▸ **Assignment**
Quote exactly and only this range of lines in the data below: the line that holds "Nb -3.917 7.494 21.574" to the line that holds "Nb -4.083 3.118 22.691", both included.

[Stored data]

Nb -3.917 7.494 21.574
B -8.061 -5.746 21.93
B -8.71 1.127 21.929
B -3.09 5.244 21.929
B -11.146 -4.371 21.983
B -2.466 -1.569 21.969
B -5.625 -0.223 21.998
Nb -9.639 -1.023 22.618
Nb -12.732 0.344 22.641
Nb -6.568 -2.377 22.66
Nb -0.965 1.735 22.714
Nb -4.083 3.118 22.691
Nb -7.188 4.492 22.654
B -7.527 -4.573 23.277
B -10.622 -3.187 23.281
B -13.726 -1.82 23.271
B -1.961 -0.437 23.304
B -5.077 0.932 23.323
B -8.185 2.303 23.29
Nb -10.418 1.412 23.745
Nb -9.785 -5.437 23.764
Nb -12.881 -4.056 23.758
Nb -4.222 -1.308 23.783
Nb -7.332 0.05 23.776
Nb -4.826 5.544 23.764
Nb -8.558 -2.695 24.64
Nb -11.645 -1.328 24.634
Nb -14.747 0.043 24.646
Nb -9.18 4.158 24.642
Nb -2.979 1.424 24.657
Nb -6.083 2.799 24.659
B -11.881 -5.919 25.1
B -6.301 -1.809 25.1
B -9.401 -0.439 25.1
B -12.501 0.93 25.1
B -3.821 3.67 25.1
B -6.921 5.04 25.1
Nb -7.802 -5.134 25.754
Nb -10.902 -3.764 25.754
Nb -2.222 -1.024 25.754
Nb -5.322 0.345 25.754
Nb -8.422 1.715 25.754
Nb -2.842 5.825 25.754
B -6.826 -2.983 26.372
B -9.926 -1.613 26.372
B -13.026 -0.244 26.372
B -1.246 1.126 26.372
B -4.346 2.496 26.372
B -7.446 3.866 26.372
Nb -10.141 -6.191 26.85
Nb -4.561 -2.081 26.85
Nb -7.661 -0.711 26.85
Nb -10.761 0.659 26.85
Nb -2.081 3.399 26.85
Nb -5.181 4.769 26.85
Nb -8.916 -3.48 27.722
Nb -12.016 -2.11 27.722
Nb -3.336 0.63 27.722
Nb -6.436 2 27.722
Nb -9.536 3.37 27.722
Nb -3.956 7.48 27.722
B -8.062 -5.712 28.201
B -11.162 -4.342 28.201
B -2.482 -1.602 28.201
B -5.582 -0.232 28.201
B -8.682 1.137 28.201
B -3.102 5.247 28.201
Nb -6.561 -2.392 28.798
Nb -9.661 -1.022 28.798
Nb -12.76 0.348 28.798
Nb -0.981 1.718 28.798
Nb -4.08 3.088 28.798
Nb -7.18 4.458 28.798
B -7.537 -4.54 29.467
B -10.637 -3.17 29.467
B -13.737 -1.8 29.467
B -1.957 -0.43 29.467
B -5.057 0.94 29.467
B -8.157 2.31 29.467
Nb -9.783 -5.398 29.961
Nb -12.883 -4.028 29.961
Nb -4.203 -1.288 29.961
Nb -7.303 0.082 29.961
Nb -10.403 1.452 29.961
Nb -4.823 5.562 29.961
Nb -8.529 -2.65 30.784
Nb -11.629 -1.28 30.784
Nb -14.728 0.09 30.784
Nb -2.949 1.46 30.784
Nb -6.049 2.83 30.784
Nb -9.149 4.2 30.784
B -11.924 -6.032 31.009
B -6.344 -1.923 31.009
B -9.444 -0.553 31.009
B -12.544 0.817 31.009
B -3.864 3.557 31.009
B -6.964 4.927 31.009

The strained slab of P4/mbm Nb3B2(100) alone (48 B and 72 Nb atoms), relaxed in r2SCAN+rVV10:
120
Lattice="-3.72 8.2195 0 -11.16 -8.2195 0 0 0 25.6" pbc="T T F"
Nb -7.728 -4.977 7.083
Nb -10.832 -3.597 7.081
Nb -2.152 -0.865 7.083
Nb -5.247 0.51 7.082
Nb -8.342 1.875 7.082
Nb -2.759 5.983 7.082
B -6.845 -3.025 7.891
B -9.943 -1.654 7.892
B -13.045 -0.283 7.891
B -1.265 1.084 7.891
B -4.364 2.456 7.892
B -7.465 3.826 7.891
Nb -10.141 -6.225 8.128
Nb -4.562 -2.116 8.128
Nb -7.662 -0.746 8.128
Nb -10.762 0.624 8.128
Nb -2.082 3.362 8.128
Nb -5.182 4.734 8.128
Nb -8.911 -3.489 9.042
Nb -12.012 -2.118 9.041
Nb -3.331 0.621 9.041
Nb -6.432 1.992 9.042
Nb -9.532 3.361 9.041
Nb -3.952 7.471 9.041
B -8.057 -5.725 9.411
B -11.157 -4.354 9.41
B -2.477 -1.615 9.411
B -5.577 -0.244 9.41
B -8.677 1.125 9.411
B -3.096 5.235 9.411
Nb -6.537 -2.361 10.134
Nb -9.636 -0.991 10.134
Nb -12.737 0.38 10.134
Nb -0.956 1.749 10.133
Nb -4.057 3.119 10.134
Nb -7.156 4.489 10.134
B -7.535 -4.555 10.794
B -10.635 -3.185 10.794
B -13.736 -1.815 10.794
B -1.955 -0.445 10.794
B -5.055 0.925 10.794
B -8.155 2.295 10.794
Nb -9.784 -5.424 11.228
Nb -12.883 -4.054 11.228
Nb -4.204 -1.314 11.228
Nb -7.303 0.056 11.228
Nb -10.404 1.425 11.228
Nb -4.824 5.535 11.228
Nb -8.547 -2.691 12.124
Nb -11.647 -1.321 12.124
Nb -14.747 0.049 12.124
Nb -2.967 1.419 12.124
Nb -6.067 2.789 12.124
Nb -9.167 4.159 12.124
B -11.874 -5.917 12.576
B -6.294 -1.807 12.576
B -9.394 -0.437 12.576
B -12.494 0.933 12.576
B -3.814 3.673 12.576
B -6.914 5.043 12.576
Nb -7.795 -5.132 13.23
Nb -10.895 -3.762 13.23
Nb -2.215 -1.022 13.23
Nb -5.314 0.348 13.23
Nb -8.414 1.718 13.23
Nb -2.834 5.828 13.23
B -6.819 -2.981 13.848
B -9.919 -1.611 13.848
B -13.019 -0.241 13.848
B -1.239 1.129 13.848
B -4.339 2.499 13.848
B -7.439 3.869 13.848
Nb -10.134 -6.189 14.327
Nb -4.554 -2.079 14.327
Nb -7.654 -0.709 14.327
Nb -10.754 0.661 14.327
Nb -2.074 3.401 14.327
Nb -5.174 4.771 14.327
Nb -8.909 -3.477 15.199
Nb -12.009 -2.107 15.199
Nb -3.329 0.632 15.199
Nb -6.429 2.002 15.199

...

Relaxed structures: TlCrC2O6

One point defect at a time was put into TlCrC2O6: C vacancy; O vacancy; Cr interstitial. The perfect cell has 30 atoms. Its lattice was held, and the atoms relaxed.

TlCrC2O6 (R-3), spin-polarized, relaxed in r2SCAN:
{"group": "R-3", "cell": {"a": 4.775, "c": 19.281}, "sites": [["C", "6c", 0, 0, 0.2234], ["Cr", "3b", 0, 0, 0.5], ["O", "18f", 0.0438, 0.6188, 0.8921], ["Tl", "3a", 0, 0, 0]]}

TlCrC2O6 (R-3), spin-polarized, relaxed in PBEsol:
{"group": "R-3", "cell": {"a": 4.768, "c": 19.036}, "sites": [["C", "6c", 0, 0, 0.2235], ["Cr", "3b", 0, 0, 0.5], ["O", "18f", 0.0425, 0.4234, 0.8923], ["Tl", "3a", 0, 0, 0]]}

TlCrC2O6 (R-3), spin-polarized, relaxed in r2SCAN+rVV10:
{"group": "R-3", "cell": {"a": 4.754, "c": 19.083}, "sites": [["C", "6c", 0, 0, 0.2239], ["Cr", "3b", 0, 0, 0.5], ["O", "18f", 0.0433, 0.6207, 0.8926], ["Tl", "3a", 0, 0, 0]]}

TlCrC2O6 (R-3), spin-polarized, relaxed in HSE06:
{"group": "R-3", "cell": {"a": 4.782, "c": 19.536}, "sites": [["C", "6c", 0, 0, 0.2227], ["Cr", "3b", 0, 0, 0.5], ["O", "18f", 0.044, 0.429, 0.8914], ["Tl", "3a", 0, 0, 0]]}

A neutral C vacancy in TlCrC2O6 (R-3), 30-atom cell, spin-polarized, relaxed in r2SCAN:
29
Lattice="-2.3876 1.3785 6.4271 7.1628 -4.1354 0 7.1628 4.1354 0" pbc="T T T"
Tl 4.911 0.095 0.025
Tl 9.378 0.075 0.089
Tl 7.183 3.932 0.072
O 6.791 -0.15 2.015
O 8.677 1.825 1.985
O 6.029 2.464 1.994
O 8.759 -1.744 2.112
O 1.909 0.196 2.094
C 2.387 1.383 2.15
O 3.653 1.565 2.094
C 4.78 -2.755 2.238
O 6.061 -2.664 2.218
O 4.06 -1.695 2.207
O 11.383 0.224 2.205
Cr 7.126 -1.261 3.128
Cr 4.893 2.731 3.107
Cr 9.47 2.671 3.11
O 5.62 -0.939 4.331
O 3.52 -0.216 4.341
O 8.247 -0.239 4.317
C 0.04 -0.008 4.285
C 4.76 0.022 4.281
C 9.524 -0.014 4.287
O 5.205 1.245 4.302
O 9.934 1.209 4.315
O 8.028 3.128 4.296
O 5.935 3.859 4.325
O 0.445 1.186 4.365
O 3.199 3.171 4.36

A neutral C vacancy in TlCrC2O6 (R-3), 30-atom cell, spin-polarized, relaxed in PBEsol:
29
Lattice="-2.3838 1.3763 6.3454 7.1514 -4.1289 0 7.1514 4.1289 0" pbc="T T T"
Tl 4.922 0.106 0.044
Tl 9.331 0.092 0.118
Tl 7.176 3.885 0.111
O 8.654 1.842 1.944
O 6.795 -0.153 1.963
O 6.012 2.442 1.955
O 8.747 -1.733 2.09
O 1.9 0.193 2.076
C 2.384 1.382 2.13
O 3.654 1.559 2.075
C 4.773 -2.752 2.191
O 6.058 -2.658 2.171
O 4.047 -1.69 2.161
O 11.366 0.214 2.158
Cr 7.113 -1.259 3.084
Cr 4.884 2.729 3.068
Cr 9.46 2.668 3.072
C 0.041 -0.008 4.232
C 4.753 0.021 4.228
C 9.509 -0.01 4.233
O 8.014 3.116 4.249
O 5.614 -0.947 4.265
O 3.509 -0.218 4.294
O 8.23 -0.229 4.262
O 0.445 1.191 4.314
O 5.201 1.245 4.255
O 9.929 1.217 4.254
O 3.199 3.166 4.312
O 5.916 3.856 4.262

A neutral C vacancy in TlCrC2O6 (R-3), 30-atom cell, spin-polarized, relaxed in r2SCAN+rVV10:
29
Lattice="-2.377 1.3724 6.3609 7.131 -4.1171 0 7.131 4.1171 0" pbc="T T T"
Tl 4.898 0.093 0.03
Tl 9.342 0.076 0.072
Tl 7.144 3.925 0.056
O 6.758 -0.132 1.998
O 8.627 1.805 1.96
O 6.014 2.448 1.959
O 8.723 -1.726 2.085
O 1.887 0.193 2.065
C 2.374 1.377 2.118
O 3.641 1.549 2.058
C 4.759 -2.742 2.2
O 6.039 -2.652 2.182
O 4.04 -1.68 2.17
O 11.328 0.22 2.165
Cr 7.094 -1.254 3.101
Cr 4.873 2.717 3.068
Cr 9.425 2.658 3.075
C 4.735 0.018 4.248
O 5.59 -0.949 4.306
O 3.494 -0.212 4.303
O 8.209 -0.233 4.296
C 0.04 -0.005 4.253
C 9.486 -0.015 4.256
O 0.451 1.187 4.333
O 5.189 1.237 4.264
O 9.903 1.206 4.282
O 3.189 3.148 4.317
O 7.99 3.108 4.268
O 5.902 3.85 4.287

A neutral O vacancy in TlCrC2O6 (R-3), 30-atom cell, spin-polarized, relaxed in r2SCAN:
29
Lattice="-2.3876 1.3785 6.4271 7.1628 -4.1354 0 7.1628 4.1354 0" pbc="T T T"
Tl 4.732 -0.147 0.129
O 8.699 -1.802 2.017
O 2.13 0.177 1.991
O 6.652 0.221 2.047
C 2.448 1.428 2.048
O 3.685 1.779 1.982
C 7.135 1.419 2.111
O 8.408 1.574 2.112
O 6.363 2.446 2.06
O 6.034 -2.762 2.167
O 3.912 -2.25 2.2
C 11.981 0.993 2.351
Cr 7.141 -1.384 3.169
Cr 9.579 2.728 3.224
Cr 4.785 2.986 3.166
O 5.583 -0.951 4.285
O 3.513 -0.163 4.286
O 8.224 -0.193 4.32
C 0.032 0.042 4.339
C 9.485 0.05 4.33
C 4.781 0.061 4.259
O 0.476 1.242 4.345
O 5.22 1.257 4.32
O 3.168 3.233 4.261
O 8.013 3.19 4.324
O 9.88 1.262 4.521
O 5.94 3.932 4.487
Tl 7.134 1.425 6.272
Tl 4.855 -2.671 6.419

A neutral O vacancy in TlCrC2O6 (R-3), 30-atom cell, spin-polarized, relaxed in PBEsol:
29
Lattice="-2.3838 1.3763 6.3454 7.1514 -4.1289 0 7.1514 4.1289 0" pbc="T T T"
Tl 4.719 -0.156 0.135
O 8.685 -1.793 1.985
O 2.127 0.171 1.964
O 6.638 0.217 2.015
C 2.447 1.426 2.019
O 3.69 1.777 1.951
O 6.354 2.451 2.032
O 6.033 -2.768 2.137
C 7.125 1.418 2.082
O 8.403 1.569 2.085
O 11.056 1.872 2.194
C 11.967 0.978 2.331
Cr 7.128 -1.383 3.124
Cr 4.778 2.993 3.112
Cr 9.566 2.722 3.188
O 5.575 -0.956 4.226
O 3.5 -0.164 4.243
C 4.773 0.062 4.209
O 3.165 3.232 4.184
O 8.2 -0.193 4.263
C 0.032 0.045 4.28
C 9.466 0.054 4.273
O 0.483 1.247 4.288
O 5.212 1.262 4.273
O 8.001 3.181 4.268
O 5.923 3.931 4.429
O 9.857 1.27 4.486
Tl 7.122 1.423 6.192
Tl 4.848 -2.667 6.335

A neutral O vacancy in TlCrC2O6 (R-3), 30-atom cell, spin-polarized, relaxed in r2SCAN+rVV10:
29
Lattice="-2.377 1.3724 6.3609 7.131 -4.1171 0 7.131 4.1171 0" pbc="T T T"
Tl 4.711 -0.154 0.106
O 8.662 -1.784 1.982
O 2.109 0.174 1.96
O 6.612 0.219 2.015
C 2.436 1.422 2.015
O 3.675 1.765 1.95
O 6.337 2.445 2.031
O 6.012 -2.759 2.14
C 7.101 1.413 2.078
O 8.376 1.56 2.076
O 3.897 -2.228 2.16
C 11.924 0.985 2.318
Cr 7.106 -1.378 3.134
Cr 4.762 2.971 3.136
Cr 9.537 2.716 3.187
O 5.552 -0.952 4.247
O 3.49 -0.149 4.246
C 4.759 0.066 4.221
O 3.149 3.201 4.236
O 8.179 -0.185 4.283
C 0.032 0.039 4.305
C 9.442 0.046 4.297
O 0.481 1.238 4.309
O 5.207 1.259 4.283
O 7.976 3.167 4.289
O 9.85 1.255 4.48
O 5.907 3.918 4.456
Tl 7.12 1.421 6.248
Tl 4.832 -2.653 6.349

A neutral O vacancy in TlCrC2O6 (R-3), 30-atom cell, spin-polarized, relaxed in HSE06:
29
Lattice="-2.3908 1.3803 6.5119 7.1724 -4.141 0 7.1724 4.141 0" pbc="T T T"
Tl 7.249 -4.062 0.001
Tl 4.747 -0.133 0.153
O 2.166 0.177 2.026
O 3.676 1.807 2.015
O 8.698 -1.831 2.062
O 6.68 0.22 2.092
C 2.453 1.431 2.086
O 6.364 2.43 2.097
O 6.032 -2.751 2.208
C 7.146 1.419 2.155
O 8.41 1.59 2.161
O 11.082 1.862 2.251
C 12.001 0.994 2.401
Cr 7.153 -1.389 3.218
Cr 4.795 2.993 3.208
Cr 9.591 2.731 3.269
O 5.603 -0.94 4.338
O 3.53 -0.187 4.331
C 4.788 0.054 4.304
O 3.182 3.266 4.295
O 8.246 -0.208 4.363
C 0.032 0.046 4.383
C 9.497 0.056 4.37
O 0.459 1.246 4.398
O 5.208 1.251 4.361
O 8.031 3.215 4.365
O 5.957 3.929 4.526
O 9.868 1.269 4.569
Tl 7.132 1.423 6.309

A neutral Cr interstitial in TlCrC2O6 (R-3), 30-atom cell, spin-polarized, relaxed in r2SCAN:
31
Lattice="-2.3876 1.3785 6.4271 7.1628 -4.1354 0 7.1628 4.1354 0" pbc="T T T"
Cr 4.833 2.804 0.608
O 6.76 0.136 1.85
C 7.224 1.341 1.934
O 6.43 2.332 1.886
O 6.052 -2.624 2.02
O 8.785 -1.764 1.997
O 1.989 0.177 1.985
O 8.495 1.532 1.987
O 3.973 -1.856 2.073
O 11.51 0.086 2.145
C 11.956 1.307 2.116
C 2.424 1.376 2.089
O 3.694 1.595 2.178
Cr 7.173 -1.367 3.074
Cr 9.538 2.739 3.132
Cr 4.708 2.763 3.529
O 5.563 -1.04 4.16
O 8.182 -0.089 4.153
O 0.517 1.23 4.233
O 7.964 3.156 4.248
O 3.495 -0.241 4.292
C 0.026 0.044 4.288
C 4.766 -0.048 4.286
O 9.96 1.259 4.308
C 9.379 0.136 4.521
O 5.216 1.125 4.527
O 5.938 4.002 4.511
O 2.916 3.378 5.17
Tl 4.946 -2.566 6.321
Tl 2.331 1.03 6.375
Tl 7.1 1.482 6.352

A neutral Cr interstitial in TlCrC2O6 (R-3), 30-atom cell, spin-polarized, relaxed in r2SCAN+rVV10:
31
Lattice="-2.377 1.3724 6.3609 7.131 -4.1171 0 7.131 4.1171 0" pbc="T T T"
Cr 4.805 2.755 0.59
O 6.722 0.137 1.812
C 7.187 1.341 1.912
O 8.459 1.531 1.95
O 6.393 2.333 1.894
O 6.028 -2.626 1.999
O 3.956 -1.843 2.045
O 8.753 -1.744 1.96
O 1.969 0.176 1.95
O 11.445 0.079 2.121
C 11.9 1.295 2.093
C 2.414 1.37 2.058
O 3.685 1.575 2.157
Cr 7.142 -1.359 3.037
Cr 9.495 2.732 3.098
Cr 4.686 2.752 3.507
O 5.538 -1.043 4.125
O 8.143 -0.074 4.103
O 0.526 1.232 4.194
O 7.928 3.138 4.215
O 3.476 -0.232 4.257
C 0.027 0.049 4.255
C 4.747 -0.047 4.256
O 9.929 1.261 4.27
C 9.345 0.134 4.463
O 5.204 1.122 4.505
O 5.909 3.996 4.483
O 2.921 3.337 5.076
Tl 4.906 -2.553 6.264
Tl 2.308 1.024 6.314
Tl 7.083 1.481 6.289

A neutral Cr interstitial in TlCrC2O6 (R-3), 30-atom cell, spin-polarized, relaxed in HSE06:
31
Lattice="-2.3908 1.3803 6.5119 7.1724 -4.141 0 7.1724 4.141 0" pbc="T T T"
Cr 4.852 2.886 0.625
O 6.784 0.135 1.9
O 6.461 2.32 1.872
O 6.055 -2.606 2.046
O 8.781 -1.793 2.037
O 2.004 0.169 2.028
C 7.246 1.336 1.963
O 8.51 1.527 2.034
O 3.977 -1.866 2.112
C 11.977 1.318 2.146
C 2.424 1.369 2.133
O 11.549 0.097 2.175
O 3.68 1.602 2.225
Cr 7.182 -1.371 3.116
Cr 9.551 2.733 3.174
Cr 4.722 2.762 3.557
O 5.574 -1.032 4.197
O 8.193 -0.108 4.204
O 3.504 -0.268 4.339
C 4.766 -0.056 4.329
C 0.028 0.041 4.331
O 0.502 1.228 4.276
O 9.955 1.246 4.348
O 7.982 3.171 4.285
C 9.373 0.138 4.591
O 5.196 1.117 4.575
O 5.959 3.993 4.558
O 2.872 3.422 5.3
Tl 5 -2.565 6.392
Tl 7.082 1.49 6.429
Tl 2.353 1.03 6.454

▸ **The completed task**
Nb -3.917 7.494 21.574
B -8.061 -5.746 21.93
B -8.71 1.127 21.929
B -3.09 5.244 21.929
B -11.146 -4.371 21.983
B -2.466 -1.569 21.969
B -5.625 -0.223 21.998
Nb -9.639 -1.023 22.618
Nb -12.732 0.344 22.641
Nb -6.568 -2.377 22.66
Nb -0.965 1.735 22.714
Nb -4.083 3.118 22.691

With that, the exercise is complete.